In late 1978 the Chinese leadership began moving the economy from a centrally planned economy to a more market-oriented system. Whereas the system operates within a political framework of strict Communist control, the economic influence of non-state organisations and individual citizens has been steadily increasing. The authorities have switched to a system of household and village responsibility in agriculture in place of the old collectivisation, increased the authority of local officials and plant managers in industry, permitted a wide variety of small-scale enterprise in services and light manufacturing, and opened the economy to increased foreign trade and investment.
The result has been a quadrupling of GDP since 1978.
Agriculture and industry have posted major gains, especially in coastal areas near Hong Kong and opposite Taiwan, where foreign investment has helped spur output of both domestic and export goods.
Access to the WTO strengthens China's ability to maintain sturdy growth rates, and at the same time puts additional pressure on the hybrid system of strong political controls and growing market influences. Beijing has claimed 7% – 8% annual growth in recent years. However, China faces a set of substantial domestic economic policy challenges – banks, social welfare and agriculture – that will require considerable further effort on the part of the Chinese authorities to ensure continued economic success over the medium term.
China is the largest recipient of foreign direct investment ("FDI") among developing countries and looks set to overtake the US as the largest recipient in the world.

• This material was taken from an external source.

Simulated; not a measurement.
{"film": "amorphous Ga–Zn oxide (Ga:Zn = 1:5)", "defect": "one H in an oxygen vacancy", "method": "Plane-wave PAW DFT in VASP 6.6.1, with the potentials In_d, Ga_d_GW, Zn, O and H, at 450 eV, in a periodic amorphous cell of about 72 metal atoms, made self-consistent at the one k-point (¼, ¼, ¼). Each run begins with a rough one in PBEsol, which in a charged cell gives a BRMIX warning, as it starts from neutral atoms. Every run is a single point at a structure that r²SCAN relaxed in our DFT code, in a cell that a learned potential had quenched. A defect's structure is a minimum from a search about one site. It needn't be the lowest there, nor its charge the stable one. The cell has one defect for about 100 O, and a uniform background cancels any charge. Its O are matched to the perfect film's by the least movement, which also names any vacant site, and a distance from the defect is from the nearest of that site and its H. r²SCAN and LAK are meta-GGAs, and HSE06 is a screened hybrid. A shift is a core electron's binding energy, as XPS sees it, less its element's mean in the perfect cell. An initial-state shift has no hole, and is that of the depth of r²SCAN's 1s level, for the metals too. A shift with the hole comes from the cost in total energy of taking an electron from one atom's O 1s, In 3d, Ga 2p or Zn 2p shell and out of the cell, while the valence electrons relax, without spin, and the atoms and the other core electrons are held. That cost less the 1s level's depth is set against its mean over eight O, or two atoms of that metal, drawn at random from the perfect cell, and the difference is added to the initial-state shift. A defect's cell is aligned with the perfect one on the levels of the half of the atoms that lie furthest from the defect. The atoms described are any hydroxyl's O, the nearest metal to any H on metal and, where electrons are trapped, the nearby metal or pair of metals whose spheres gain most s electrons in r²SCAN. Beside an H, those must also match the metals that hold the electrons in our DFT code. In a few per cent of traps, the second metal so chosen holds little of them. If that leaves no O or no metal, the most changed one is added, which is that within 4 Å whose 1s level the defect moves most, up or down. In, Ga and Zn count as bonded to O within 2.65, 2.35 and 2.5 Å, and to H within 2.45, 2.2 and 2.25, and H to O within 1.3.", "film's_making": "The film is modelled by 7 cubic, periodic and stoichiometric cells of 150 atoms, with no surface and no hydrogen of their own. A learned potential cooled each from a melt, at 30 K/ps from 1,900 to 700 K, at no pressure. Most compositions were cooled more slowly, but those like this one then tend to crystallise. 1 more of this film's cells was dropped for beginning to crystallise. r²SCAN relaxed the cells to zero pressure, though a cube keeps a shear stress of about 1 GPa, and aged them: it put a vacancy (neutral, and +2) or a proton at each O, or a hydride beside each metal atom, relaxed, undid that and relaxed again, and kept any form that was over 0.04 eV lower with no O–O or metal–metal bond. A wider search can still find lower ones. A sputtered or ALD film isn't made so, and its structure may differ.", "known_errors": "An initial-state shift can have the wrong sign beside a defect: in our first 450 or so defects, r²SCAN's hole added 0.4 to 1.0 eV at a hydroxyl, and took 0.3 to 1.0 eV from a metal with trapped electrons, 0.2 ± 0.1 from a hydride's metal and 0.1 ± 0.2 from an O beside a vacancy. Beside a charged defect that was alone, with no free carriers, the shifts would be roughly 0.2 eV higher for each positive charge and lower for each negative one, which can be 100% of them, and that isn't added. The few drawn atoms leave the zero of the shifts with a hole unsure by about 0.04 eV, or 8% of a shift of 0.5 eV. In five defects' cells, a cutoff of 600 eV or four k-points moved r²SCAN's shifts by at most 0.01 eV, or 2% of their mean size. Between gases, such shifts were within about 5% of those of PySCF with all electrons, though each metal had only two or three gases. No larger cell was tried, and no second code has repeated a film.", "lab_check": "Against hydroxyls' measured O 1s shifts in eight crystalline hydroxides and oxyhydroxides, r²SCAN's were 13% (0.15 eV) off on average, mostly too small, which passes our bar of 25%. LAK's were 11% off, and HSE06's 12%. In amorphous InGaZnO₄, ZnGa₂O₄ and ZnAl₂O₄, seven separations of O 1s from a metal's line, less the same in that metal's own oxide, were 78% (0.19 eV) off in r²SCAN, which misses that bar, though the sources themselves scatter by about 0.3 eV. The shifts of metal–metal bonds in GaSe and InSe had the right sign and were 33% too small, but are too few for a test. No shift at a vacancy or a hydride was checked.", "series": "XPS shifts: single H atoms in oxygen vacancies in amorphous Ga–Zn oxide (Ga:Zn = 1:5)", "cell": {"name": "cell 1, site 130", "atoms_with_no_defect": "Ga12 Zn60 O78", "side_Å": 12.43, "film's_density_g/cm³": 5.27}, "charge": "+1", "hydrogen_is": "H on metal", "metals_about_the_vacant_site_in_the_perfect_film": "GaZn3", "atoms_within_4_Å_of_the_defect_or_described_below,_by_their_numbers_in_this_cell,_xyz_in_Å": "the vacant site: -0.42 0.21 0.00; H 149: 0.00 0.00 0.00; Zn 41: -0.02 1.65 0.14; Zn 31: 0.87 -0.61 -1.39; Zn 17: -0.74 -1.10 1.65; Ga 7: -2.71 0.82 -0.07; O 87: -2.48 -0.50 1.21; O 123: -1.82 2.39 0.27; O 101: -2.64 -0.05 -1.70; O 72: 0.30 -2.38 -1.50; O 136: 1.23 2.35 1.41; O 116: 2.80 -0.69 -0.94; O 135: 0.45 -0.40 3.00; O 91: 1.15 2.60 -1.20; O 137: 0.33 -0.05 -3.16; O 78: -0.78 -3.03 1.28; Zn 63: -1.52 0.38 -3.21; Zn 71: 3.00 1.26 -1.28; Zn 70: 0.91 1.51 3.07; Ga 9: -0.56 -3.58 -0.48; O 97: 2.02 -2.71 1.61; Zn 59: 2.31 -1.22 2.78; Zn 23: 3.15 -2.41 0.06; Zn 37: -2.79 -2.13 -2.20", "atoms": [{"line": "O 1s of atom 87", "is": "the most changed O within 4 Å", "neighbours_(and_how_many_O_each_metal_has)": "Ga at 1.84 Å (4 O), Zn at 1.90 Å (3 O), Zn at 1.93 Å (4 O)", "from_the_defect_Å": 2.49, "in_the_perfect_film": "Ga at 1.87 Å (5 O), Zn at 1.91 Å (4 O), Zn at 1.96 Å (4 O)", "moved_from_there_Å": 0.2, "initial-state_shift_in_r²SCAN_eV": 0.11, "of_which_the_change_from_the_perfect_film_eV": 0.53, "shift_with_the_hole_eV": {"r²SCAN": 0.12, "LAK": 0.13, "HSE06": 0.11}}, {"line": "Zn 2p of atom 41", "is": "the nearest metal to an H on metal", "neighbours": "O at 1.91, 1.95 and 2.01 Å; H at 1.66 Å; nearest metal Ga at 2.76 Å", "from_the_defect_Å": 1.5, "in_the_perfect_film": "O at 1.91, 1.91, 1.95 and 2.05 Å; nearest metal Ga at 2.68 Å", "moved_from_there_Å": 0.45, "initial-state_shift_in_r²SCAN_eV": 0.96, "of_which_the_change_from_the_perfect_film_eV": 0.93, "shift_with_the_hole_eV": {"r²SCAN": 0.7, "LAK": 0.67, "HSE06": 0.71}}], "other_atoms_within_4_Å": {"columns": "the atom (and its neighbours), its distance from the defect in Å, its initial-state shift in r²SCAN, and the change in that from the perfect film, in eV", "rows": ["Zn 31 (3 O and 1 H, was 4 O) 1.74 0.36 0.96", "Zn 17 (3 O and 1 H, was 4 O) 2.12 0.73 0.88", "Ga 7 (4 O, was 5 O) 2.37 0.09 0.21", "O 123 (GaZn3) 2.61 0.53 0.27", "O 101 (GaZn3) 2.81 -0.05 0.19", "O 72 (GaZn2) 2.83 -0.70 0.16", "O 136 (GaZn2) 3.00 -0.29 -0.09", "O 116 (Zn4) 3.04 0.08 0.12", "O 135 (Zn4) 3.07 0.44 0.12", "O 91 (Ga2Zn2) 3.08 0.67 -0.10", "O 137 (GaZn2) 3.18 -0.35 0.14", "O 78 (Ga2Zn) 3.38 0.14 0.13", "Zn 63 (4 O) 3.40 -0.30 0.01", "Zn 71 (4 O) 3.49 0.89 0.09", "Zn 70 (4 O) 3.54 -0.15 -0.15", "Ga 9 (4 O) 3.65 -0.45 0.08", "O 97 (GaZn2) 3.74 -0.40 0.04", "Zn 59 (4 O) 3.81 -0.22 0.03", "Zn 23 (4 O) 3.97 -0.12 -0.01", "Zn 37 (4 O) 4.00 0.08 0.12"]}, "initial-state_shifts_in_r²SCAN_of_the_cell's_77_O": {"mean_change_from_the_perfect_film_of_the_11_within_4_Å_eV": 0.14, "greatest_eV": {"here": 1.19, "at_the_same_sites_in_the_perfect_film": 1.13}, "number_over_+0.8_eV": {"here": 1, "at_the_same_sites_in_the_perfect_film": 1}}, "rough_addition_to_the_shifts_beside_the_defect_if_it_were_alone,_with_no_background_or_free_carriers,_as_a_point_charge_in_the_film's_calculated_static_permittivity_eV": 0.24, "mean_seconds_for_one_hole_on_16_vCPUs,_with_the_last_two_starting_from_r²SCAN's_orbitals": {"the start in PBEsol": 346, "r²SCAN": 258, "LAK": 281, "HSE06": 2434}, "run_times": ["r²SCAN ground state, with core levels and field gradients, in VASP, 2 runs (150 atoms): 291 to 401 s each on 16 vCPUs (Intel Xeon).", "single points with a core hole in r²SCAN, then LAK, then HSE06, in VASP, 2 runs (150 atoms): 3,145 to 3,499 s each on 16 vCPUs (AMD EPYC).", "LAK ground state, with core levels and field gradients, in VASP (150 atoms): 632 s on 16 vCPUs (Intel Xeon).", "HSE06 ground state, with core levels and field gradients, in VASP (150 atoms): 3,506 s on 16 vCPUs (AMD EPYC)."]}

The top investors, in decreasing order of investment, are Hong Kong, USA, BVI, Japan, Taiwan, Singapore, Republic of Korea, UK, Germany, France, Holland, Cayman Islands, Macao, Australia and Canada.
Many foreign firms have been attracted to China by the potentially huge domestic market, despite widespread poverty and unemployment. Other investors have specifically entered China in order to produce goods for export. These firms view China as part of their global production strategies, and seek to take advantage of China's undoubted low labour costs. By 2001, foreign invested enterprises accounted for half of China's exports.